Supporters and opponents of crisis pregnancy centers disagree over whether the centers engage in deceptive advertising designed to lure pregnant women who want an abortion so they can give them a pro-life pitch. Supporters say they don’t; opponents say they do.

Traynor condemned deceptive practices. But he said he agrees with legal observers who find legal measures imposing restrictions specifically on them to be unconstitutional.

“It’s a content-based regulation, it’s viewpoint discrimination, and it’s very under-inclusive and it’s vague. The state law, you go to court and a judge decides if something’s deceptive. The ordinances that were adopted in Somerville and Cambridge leaves it up to municipal actors to decide something’s deceptive. It just opens up the door to all these constitutional claims, and quite frankly, my opinion was it would not withstand those constitutional challenges,” Traynor said (at 2:12:42 of the video).

Several Worcester city councilors said they have received a letter from the Massachusetts Family Institute urging them not to adopt an ordinance targeting crisis pregnancy centers and threatening them with a lawsuit if they do.

A supporter of the proposed ordinance, city councilor Khrystian King, said the council should get a draft version to consider and weigh all the circumstances, including the possibility of losing a lawsuit over it.

“This body, Mr. Chairman, has a right to determine for ourselves if standing up for people who could be harmed, who could lose their life, who could be losing also life decisions. Is that worth a legal battle? That’s for us to decide, Mr. Chairman. That’s for us to decide,” King said (at 2:33:08 of the video).

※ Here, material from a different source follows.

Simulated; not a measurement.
{"formula": "NiPt4Cu", "space_group": "P4/mmm", "property": "relaxed structure and formation energy", "method": {"name": "r²SCAN", "program": "our DFT code", "known_error": "On magnetic metals in our tests, it missed measured formation enthalpies by 0.08 eV per atom and volumes by 2% on average. Its competing phases and elements may have used any of our builds. Put on one zero, their energies agreed within 0.13 meV per atom in nine of ten, but about one magnetic run in fifty ended in another state."}, "notes": ["A learned potential took the relaxation's first steps, and DFT finished it. No distortion of lower symmetry was looked for, except any that an order of spins or orbitals brings, so the crystal may be unstable against one.", "The values with spin–orbit coupling rest on a further run, with no atom moved and the spins started along c. All the others leave it out. In our tests on six compounds, our DFT code and VASP differed by 0.01 eV per atom on average in the coupling's effect on the formation energy.", "The hull is built from a list of measured and predicted phases of these elements, in the same method. Most of those were relaxed by a learned potential and then loosely by DFT, which in a few left the potential's cell as it was.", "In our tests the cohesive energies of 22 transition metals missed by 0.4 eV per atom on average, and a compound carries its elements' errors in proportion.", "The states at the Fermi level are averaged over about 0.1 eV.", "A label such as Pt1 counts that element's sites, in the structure's order.", "The formation energy is relative to ferromagnetic fcc Ni, fcc Pt and fcc Cu.", "Our list of phases has no other structure of this formula, so none was compared.", "r²SCAN can give a metal moments that are too large, or that the real one lacks, and can choose the wrong order."], "structure": {"cell": {"a": 2.741, "c": 11.15}, "sites": [["Ni", "1a", 0, 0, 0], ["Pt", "2g", 0, 0, 0.3392], ["Pt", "2h", 0.5, 0.5, 0.1551], ["Cu", "1d", 0.5, 0.5, 0.5]], "relaxed_in": "r²SCAN", "before_relaxation": {"source": "a calculated one from the Alexandria database", "space_group": "P4/mmm", "cell": {"a": 2.755, "c": 11.347}, "sites": [["Ni", "1a", 0, 0, 0], ["Pt", "2g", 0, 0, 0.3382], ["Pt", "2h", 0.5, 0.5, 0.1555], ["Cu", "1d", 0.5, 0.5, 0.5]]}}, "values": {"formation_energy_eV_per_atom": -0.124, "energy_above_hull_meV_per_atom": 16, "cohesive_energy_eV_per_atom": 5.34, "band_gap_eV": 0.0, "states_at_fermi_level_per_eV_per_atom": 0.67, "unenhanced_sommerfeld_coefficient_mJ_per_K2_per_mol_of_atoms": 1.57, "density_g_per_cm3": 17.89, "volume_Å3_per_atom": 13.96, "magnetic_order": "ferromagnetic", "kind_of_order_is_decided_in_this_method": true, "net_moment_μB_per_formula_unit": 1.92, "formation_energy_with_spin_orbit_eV_per_atom": -0.112, "band_gap_with_spin_orbit_eV": 0.0, "states_at_fermi_level_with_spin_orbit_per_eV_per_atom": 0.75, "dimensions_of_bonding": 3, "is_polar": false, "nearest_neighbours_Å": {"Ni–Pt": 2.6, "Pt–Cu": 2.64}, "neighbours": {"Ni": "8 Pt at 2.60 Å and 4 Ni at 2.74 Å [cuboctahedron]", "Pt1": "4 Cu at 2.64 Å and 8 Pt (4 at 2.74 and 4 at 2.82 Å) [cuboctahedron]", "Pt2": "4 Ni at 2.60 Å and 8 Pt (4 at 2.74 and 4 at 2.82 Å) [cuboctahedron]", "Cu": "8 Pt at 2.64 Å and 4 Cu at 2.74 Å [cuboctahedron]"}, "lowest_mixture_of_other_formulas": [{"formula": "NiPt2", "space_group": "I4/mmm", "share_of_atoms": 0.5, "formation_energy_eV_per_atom": -0.125, "structure_is_from": "Alexandria"}, {"formula": "Pt3Cu", "space_group": "Cmmm", "share_of_atoms": 0.333, "formation_energy_eV_per_atom": -0.141, "structure_is_from": "Alexandria"}, {"formula": "PtCu", "space_group": "R-3m", "share_of_atoms": 0.167, "formation_energy_eV_per_atom": -0.184, "structure_is_from": "the Materials Project"}], "energy_above_that_mixture_meV_per_atom": 16}, "run_times": {"relaxation_and_ground_state": ["The learned potential PET-OMat, first guess at the structure, which DFT may not use (6 atoms): 6 s on 4 vCPUs (AMD EPYC).", "Our DFT code, r²SCAN single point, 9 runs: from 9 s (6 atoms, 512 k-points, light settings) to 34 s (12 atoms, 256 k-points, spin-polarised, light settings) on 4 vCPUs (AMD EPYC), summing to 3.0 min.", "Our DFT code, r²SCAN single point, 6 runs (spin-polarised): from 15 s (12 atoms, 256 k-points, light settings) to 32 s (24 atoms, 128 k-points, light settings) on 16 vCPUs (AMD EPYC), summing to 2.4 min.", "Our DFT code, r²SCAN relaxation, 4 runs (spin-polarised): from 11 s (6 atoms, 484 k-points, 6 steps) to 32 s (12 atoms, 648 k-points, 4 steps) on 16 vCPUs (AMD EPYC), summing to 72 s.", "Our DFT code, r²SCAN single point with band energies (6 atoms, 1,296 k-points, bands at 241 k-points, spin-polarised): 17 s on 16 vCPUs (AMD EPYC).", "Our DFT code, r²SCAN single point with density of states (6 atoms, 363 k-points, 2,904-point k-mesh for the density of states, spin-polarised): 10 s on 16 vCPUs (AMD EPYC).", "Our DFT code, r²SCAN+SOC single point with density of states (6 atoms, 363 k-points, 2,904-point k-mesh for the density of states): 31 s on 16 vCPUs (AMD EPYC).", "Together these used 85 vCPU-minutes."]}}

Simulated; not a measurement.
{"formula": "In2Se3", "space_group": "R-3c", "property": "relaxed structure and formation energy", "method": {"name": "r²SCAN+rVV10", "program": "dft"}, "notes": ["A learned potential took the relaxation's first steps, and DFT finished it. No distortion of lower symmetry was looked for, except any that an order of spins or orbitals brings, so the crystal may be unstable against one.", "The hull is built from a list of measured and predicted phases of these elements, in the same method. Most of those were relaxed by a learned potential and then loosely by DFT, which in a few left the potential's cell as it was.", "The formation energy is relative to fcc In and trigonal Se."], "caution": "Some of these results are doubtful; see the notes after them.", "values": {"formation_energy_eV_per_atom": -0.651, "energy_above_hull_meV_per_atom": 23, "cohesive_energy_eV_per_atom": 3.33, "band_gap_eV": 0.0, "states_at_fermi_level_per_eV_per_atom": 0.006, "unenhanced_sommerfeld_coefficient_mJ_per_K2_per_mol_of_atoms": 0.014, "density_g_per_cm3": 6.08, "volume_Å3_per_atom": 25.5, "magnetic_order": "none", "dimensions_of_bonding": 3, "is_polar": false, "nearest_neighbours_Å": {"In–Se": 2.69}, "neighbours": {"In": "6 Se (3 at 2.69 and 3 at 2.83 Å) [InSe₆ octahedron, angles 78 to 103°]", "Se": "4 In (2 at 2.69 and 2 at 2.83 Å)"}, "shortest_distances_of_other_pairs_Å": {"In–In": 3.88}, "lowest_mixture_of_other_formulas": [{"formula": "In11Se16", "space_group": "P-4m2", "share_of_atoms": 0.982, "formation_energy_eV_per_atom": -0.661, "structure_is_by_analogy": true}, {"formula": "Se", "share_of_atoms": 0.018}], "energy_above_that_mixture_meV_per_atom": -2}, "measured": ["Measured on In2Se3 (phase not stated): band gap 1.36 eV.", "Measured on In2Se3 (phase not stated): band gap 1.3 eV (indirect, bulk).", "Measured on In2Se3 (α): band gap 1.2 eV.", "Measured on In2Se3 (phase not stated): cohesive energy 3.05 eV per atom (heats of formation).", "Measured on In2Se3 (hexagonal): density 5.8 g/cm³ (298 K).", "Measured on In2Se3 (orthorhombic): density 5.67 g/cm³.", "Measured on In2Se3 (hexagonal): formation enthalpy -343 kJ/mol.", "Measured on In2Se3 (R3m): formation enthalpy -275.8 kJ/mol, or -0.5717 eV/atom (recommended value from an assessment of experiments).", "Measured on In2Se3 (hexagonal): formation enthalpy -326 kJ/mol.", "Measured on In2Se3 (R-3m): volume 27.85 Å³/atom (diffraction)."], "structure": {"cell": {"a": 6.906, "c": 18.523}, "sites": [["In", "12c", 0, 0, 0.1454], ["Se", "18e", 0.2989, 0, 0.25]], "relaxed_in": "r²SCAN+rVV10", "before_relaxation": {"source": "a calculated one from the Open Quantum Materials Database", "space_group": "R-3c", "cell": {"a": 6.988, "c": 18.731}, "sites": [["In", "12c", 0, 0, 0.1455], ["Se", "18e", 0.2986, 0, 0.25]]}}, "notes_on_the_results": {"notes": ["The states at the Fermi level are averaged over about 0.1 eV. The mesh of k-points doesn't resolve so few, so they and the Sommerfeld coefficient are only rough.", "Through its 6 Se, In shares a face with 1 In, edges with 3 In, and corners with 9 In (In–Se–In 118 to 132°).", "The crystal lies 23 meV per atom above another structure of this formula, one built by analogy with a form of In₂S₃, in space group I4_1/amd. That structure has a formation energy of −0.674 eV per atom and 27.2 Å³ per atom, and is listed with 40 atoms in its primitive cell. On its own mesh of k-points, that structure's gap is 0.7 eV in r²SCAN+rVV10 (a full calculation, which looks between those k-points, may find it up to 1 eV narrower, or closed).", "Another structure of this formula, a measured one (COD 2106380) in space group P6_1, lies 18 meV per atom below the crystal.", "The relaxed crystal is itself among the listed phases, one built by analogy with a form of In₂S₃.", "No moments survive from a start with parallel spins.", "It has no gap, as the valence and conduction bands overlap, by at least 0.14 eV.", "Its bands, in r²SCAN+rVV10, touch or overlap only slightly, and that functional can close a real gap."], "on_the_method": {"known_error": "On compounds with a large volume per atom in our tests, it missed measured formation enthalpies by 0.06 eV per atom and volumes by 1.7% on average. Its competing phases and elements may have used any of our builds. Put on one zero, their energies agreed within 0.13 meV per atom in nine of ten, but about one magnetic run in fifty ended in another state."}}, "run_times": {"relaxation_and_ground_state": ["The learned potential PET-MAD, first guess at the structure, which DFT may not use (10 atoms): 14 s on 4 vCPUs (AMD EPYC).", "r²SCAN+rVV10 single point, 4 runs (10 atoms): from 8 s (5×5×5 k-mesh, light settings) to 17 s (50 k-points, spin-polarised) on 4 vCPUs (AMD EPYC), summing to 57 s.", "r²SCAN+rVV10 relaxation (10 atoms, 196 k-points, 5 steps): 9 s on 16 vCPUs (AMD EPYC).", "r²SCAN+rVV10 single point with band energies, 2 runs (10 atoms, 6×6×6 k-mesh): 12 s (bands at 111 k-points) and 15 s (bands at 361 k-points) on 16 vCPUs (AMD EPYC).", "r²SCAN+rVV10 single point with band energies, 2 runs (10 atoms, 6×6×6 k-mesh): 13 s (bands at 15 k-points) and 14 s (bands at 18 k-points) on 4 vCPUs (AMD EPYC).", "Together these used 16 vCPU-minutes."]}}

Mayor Joseph Petty, who chairs the city council, said he supports Planned Parenthood and the deceptive-practices bylaw against crisis pregnancy centers, but that the threat of losing a costly lawsuit over such an ordinance has made him change his mind about supporting it.

After a discussion of more than an hour and a half on Tuesday, Petty delayed further consideration of the matter until the city council’s meeting in August.